Four days after the BBC interview, Buckingham Palace announced in a statement that Andrew would be suspended from public duties for the “foreseeable future,” with the consent of the queen. Soon after, he gave up his role as chancellor of the University of Huddersfield and stepped down from all of his 230 patronages. In January of this year, the Home Office recommended that the prince’s security detail be downgraded. All activities carried out by the Prince Andrew Charitable Trust have also been stopped. Andrew is now a permanently nonactive member of the royal family, with no public-facing duties required of him.
But that might not be enough. As events unfold in the United States, the legal questions around Andrew’s actions—and the fallout for the rest of the family—could be critical. A “Jane Doe #3” is listed in new papers as making accusations against him. That may be Roberts Giuffre again, or it could be another possible victim. And evidence is emerging backing her accusations—like the former employee of Epstein’s who has spoken about his time working at Little St. James, Epstein’s private island, and how he managed to identify Roberts Giuffre as the young woman seen topless with Andrew “grabbing her and grinding against her” circa 2004.
The FBI has claimed that Andrew has not helped in its investigations against Epstein and Maxwell and has publicly called for the prince to come in and speak to investigators. Audrey Strauss, the acting U.S. attorney in Manhattan, said during a press conference on July 2 that prosecutors would “welcome Prince Andrew coming in to talk with us. We would like to have the benefit of his statement.”
Sovereign immunity—the principle that states and the people who represent them, when acting in their state capacity, are not liable—has helped royals escape justice in the past. Take Abu Bakar, the Sultan of Johor, who, on visiting Britain in the 1880s incognito, struck up a relationship with a young woman, Jenny Mighell, whom he promised to marry. He left the country, and Mighell sued him for “breach of promise”—a serious civil offense in those days. Alas, since Johor possessed a navy, its own courts, and a post office, the British judges deemed it a state like any other and the sultan to have been acting in that capacity, leaving Mighell out of luck.

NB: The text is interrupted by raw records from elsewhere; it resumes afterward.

Simulation summary

reaction Al(Cp)* → Al* + (Cp)* on Al-terminated θ-CuAl2(001) | RPBE//rev-vdW-DF2 (remark: no saddle was found on the path) | peak energy of the proposed reaction pathway with respect to the adsorbed reactant: 0.98 eV | barrier along the proposed path, relative to the gas-phase reactant: 0.13 eV
dissociation of H from adsorbed AlH2(N(CH3)3), leaving AlH(N(CH3)3)* with H* also adsorbed, at Mo(110) | optB88-vdW//rev-vdW-DF2 (remark: the same calculation in rev-vdW-DF2 missed its lab check; no saddle, as the path falls straight to the products; further bonds break past the saddle) | peak energy of the proposed reaction pathway with respect to the adsorbed reactant: 0.06 eV
Al(CH3CH(CH2)CH3)I2(ad) dissociation to AlI2(ad) + CH3CH(CH2)CH3(ad) over Al3Ta(110) (Al termination) | rev-vdW-DF2 (remark: this method missed its lab check; no saddle was found on the path; the top lies below the separated reactants or products) | peak energy of the proposed reaction pathway with respect to the adsorbed reactant: 0.29 eV | barrier along the proposed path, relative to the gas-phase reactant: -2.04 eV
surface reaction Ir(CH3C(CH2)CH3)(CO)3(ads) → Ir(CO)3(ads) + CH3C(CH2)CH3(ads) on IrAl(110) with mixed Al/Ir termination | RPBE//rev-vdW-DF2 (remark: no saddle, and the path may rise further; the top lies below the separated reactants or products) | peak energy of the proposed reaction pathway with respect to the adsorbed reactant: -0.16 eV
transfer of one CH3CH(CH2)CH3 group from adsorbed Al(CH3CH(CH2)CH3)2Cl to the Al-terminated γ-TiAl(110) surface (leaving adsorbed Al(CH3CH(CH2)CH3)Cl) | r²SCAN+rVV10//rev-vdW-DF2 (remark: the same calculation in rev-vdW-DF2 missed its lab check; no saddle, as the path falls straight to the products; the slab's lower magnetic state isn't used; the top lies below the separated reactants or products) | peak energy of the proposed reaction pathway with respect to the adsorbed reactant: -0.03 eV | barrier along the proposed path, relative to the gas-phase reactant: -1.70 eV
the reaction SiCH2CHCH2* → CH2CHCH2* + Si* on Si-terminated MnP-type RhSi(011) (axes b < a < c) | r²SCAN+rVV10//rev-vdW-DF2 (remark: the same calculation in rev-vdW-DF2 missed its lab check; no saddle was found on the path) | peak energy of the proposed reaction pathway with respect to the adsorbed reactant: 0.35 eV
the reaction POF3* → PF2O* + F* on Rh(111) | RPBE//rev-vdW-DF2 (remark: no saddle, as the path falls straight to the products; the reactant is unbound in this method, so this means little) | peak energy of the proposed reaction pathway with respect to the adsorbed reactant: 0.15 eV
reaction Ru(CH3C(O)CHC(CH2)O)(acac)(CO)2* → Ru(acac)(CO)2* + CH3C(O)CHC(CH2)O* on Ru(0001) precovered with 15.7 Si per nm², 1.59 nm² cell, acac: acetylacetonate | rev-vdW-DF2 (remark: this method missed its lab check on clean surfaces' barriers; an adsorbed state may be short-lived; the search may have missed a lower arrangement of the layer; the barrier may be far too high, as the top wasn't joined to the reactant; no saddle, as the path falls straight to the products; further bonds break past the saddle) | peak energy of the proposed reaction pathway with respect to the adsorbed reactant: 0.49 eV
cyclo[C(CH2CH3)(SiH3)CHCHCHCH]* + * → cyclo[C(CH2CH3)(SiH2)CHCHCHCH]* + H* on NiSi(111) (Ni/Si-terminated) | r²SCAN+rVV10//rev-vdW-DF2 (remark: the same calculation in rev-vdW-DF2 missed its lab check; no saddle, as the path falls straight to the products) | peak energy of the proposed reaction pathway with respect to the adsorbed reactant: 0.13 eV | barrier along the proposed path, relative to the gas-phase reactant: -1.94 eV
the reaction Si3H8* → SiH3SiHSiH3* + H* on Si-terminated IrSi(011) (axes b < a < c) | optB88-vdW//rev-vdW-DF2 (remark: the same calculation in rev-vdW-DF2 missed its lab check; it probably has a faster way to split; no saddle was found on the path; the top lies below the separated reactants or products) | peak energy of the proposed reaction pathway with respect to the adsorbed reactant: -0.01 eV | barrier along the proposed path, relative to the gas-phase reactant: -0.64 eV
the reaction CO* → C* + O* on Al/Sc-terminated Al3Sc(111) | optB88-vdW//rev-vdW-DF2 (remark: the same calculation in rev-vdW-DF2 missed its lab check; no saddle, as the path falls straight to the products) | peak energy of the proposed reaction pathway with respect to the adsorbed reactant: 0.38 eV | barrier along the proposed path, relative to the gas-phase reactant: -0.79 eV
reaction Mo(N(CH3)2)3N* → Mo(N(CH3)2)3* + N* on Mo/N-terminated β-Mo2N(001) | RPBE//rev-vdW-DF2 (remark: no saddle, as the path falls straight to the products) | peak energy of the proposed reaction pathway with respect to the adsorbed reactant: 0.99 eV
the reaction Al(CH3)Br* → AlBr* + CH3* on W(110) | r²SCAN+rVV10//rev-vdW-DF2 (remark: the same calculation in rev-vdW-DF2 missed its lab check; a bond is so stretched that an adsorbate may be little more than its pieces; the barrier may be far too high, as the path may not begin at the reactant's lowest pose; no saddle, as the path falls straight to the products) | peak energy of the proposed reaction pathway with respect to the adsorbed reactant: 0.44 eV
the reaction Co(CH3C(O)CHC(CH2)O)(acac)2* → Co(acac)2* + CH3C(O)CHC(CH2)O* on Al/Co-terminated CoAl(110), acac: acetylacetonate | optB88-vdW//rev-vdW-DF2 (remark: the same calculation in rev-vdW-DF2 missed its lab check; close to its periodic image, so may depend on the cell's size; no saddle was found on the path) | peak energy of the proposed reaction pathway with respect to the adsorbed reactant: 0.20 eV
reaction MoH2(cyclo[CCHCHCHCH])(Cp)* → MoH2(Cp)* + cyclo[CCHCHCHCH]* on Si-terminated tetragonal MoSi2(112) | optB88-vdW//rev-vdW-DF2 (remark: the same calculation in rev-vdW-DF2 missed its lab check; the barrier may be far too high, as the path may not begin at the reactant's lowest pose; an earlier saddle may be higher; no saddle, and the path may rise further) | peak energy of the proposed reaction pathway with respect to the adsorbed reactant: 1.11 eV
splitting of surface-bound PF into adsorbed fluorine and phosphorus atoms on Al-terminated RuAl(100) | r²SCAN+rVV10//rev-vdW-DF2 (remark: the same calculation in rev-vdW-DF2 missed its lab check; no saddle, as the path falls straight to the products) | peak energy of the proposed reaction pathway with respect to the adsorbed reactant: 0.03 eV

Such royal excuses won’t help Andrew, though. Despite his status, he doesn’t enjoy the same kind of immunity that his mother does as head of state. While that sovereign immunity can be extended to other royals, such as Prince Charles, when they perform formal diplomatic duties, informal ones like befriending uber-rich pedophiles don’t count in that function. The queen could go on a murder spree on Fifth Avenue and technically be impossible to prosecute; Andrew is out of luck—and must be quaking in his (properly tailored) boots at the moment.
The British royal family has survived more than its fair share of scandals, from illegitimate marriages to Nazi associations to the cover-up of murder—and that’s just Edward VIII. But it has never had a member hauled up before a criminal court, let alone a foreign one. The British government will be putting plenty of effort in behind the scenes to make sure that doesn’t happen. But if it does—or if the cover-up becomes clearer—Britain might start asking that hard question again: Why do the royals get away with so much?